No, the sums do not add up that way, but we are looking at the hotel problem.

Mr. Michael Forsyth

Is my right hon. Friend aware that it does not follow that because somebody is a pensioner he or she is necessarily unable to afford the licence? Is he further aware that it would be unacceptable for those who find difficulty in paying their colour licence fee and who are not pensioners, to be penalised at the expense of those pensioners who can?

Mr. Hurd

That is right, and if we adopted the proposal of the hon. Member for Bolsover (Mr. Skinner), hon. Members in all parts of the House would be deluged with complaints from the people referred to by my hon. Friend.

Mr. Denis Howell

Will the Minister accept that there are so many anomalies in this area, particularly between the cheap availability of television in five-star hotels and the 5p concessionary scheme, that it should be reviewed? Does he understand that all the arguments he adduced today were exactly the arguments used against the introduction of free travel for old people years ago, a step which has proved to be a great social benefit to the country as a whole?
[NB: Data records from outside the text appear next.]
However they are worded, all statements below give machine-learned estimates of the named method's results, not calculations or measurements. Some random noise has been added.

The best-site segregation energy for the NbGe2 (CrSi2 type)/Si(110) heterointerface hosting Sb at a site normally held by Si (remark: an idealized interface), according to estimated r2SCAN, is -1.14 eV.
In the estimated r2SCAN description of the Ru(0001)/baddeleyite-type ZrO2(-111) boundary decorated with 2.3 atoms of Zr per square nanometre (remark: not checked against measurements), the interfacial work of separation is 1.1 J/m².
Entry for a complex of Sb substituting for Ga and an interstitial Al atom at nearest-neighbour separation in zinc-blende GaAs (remark: all defects neutral): estimated HSE06 pairwise binding energy = 0.69 eV.
The estimated HSE06 result for the binding energy (energy released when two neutral defects form a neutral pair) of a defect pair in SiGe, ordered as zinc blende (the real alloy is random) with substitutional Pd on the Ge site next to the Ag_Ge substitutional defect is 0.0 eV.
Property: association energy (energy released on pairing, with all species neutral); system: substitutional Mo on the Al site next to a single Al vacancy in zinc-blende AlAs; estimated HSE06 value: 1.2 eV.
For one Sn atom in place of a host Ga atom and one S atom in an interstitial position in adjacent positions in the GaSb lattice, the pair binding energy (neutral charge states, negative if unbound) expected from estimated HSE06 is 0.7 eV.
Turning to the complex formed when an interstitial Zn atom joins a vacant site bordered by three S in substitutional positions in silicon, the estimated HSE06 capture energy (drop in energy on adding one neutral interstitial to the neutral cluster) amounts to 2.6 eV.
The predicted trapping energy (energy released when the neutral cluster binds one more neutral interstitial) for germanium containing interstitial Hf attached to a complex of one vacancy and four Mg on adjoining lattice sites, using estimated HSE06, is about 1.8 eV.
Our estimated HSE06 estimate of the trapping energy (energy released when the neutral cluster binds one more neutral interstitial) for the defect in Si made by adding one O atom in an interstitial position to a complex of one vacancy and one In on adjoining lattice sites is 2.0 eV.
According to estimated HSE06, the neutral complex binding energy for one Sc atom in an interstitial position paired with a single C atom replacing Si at nearest-neighbour distance in Si (Fd-3m) equals about 0.7 eV.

Is he aware that the responsibility in this case should be not that of licence holders, but of the entire nation in the interests of old people, for whom an increasing number of people wish to see the provision of concessionary licences?

Mr. Hurd

We are not responsible for the 1969 scheme, which is causing so much difficulty. We are looking at the matter all the time, and we may be able to make some minor improvements before too long.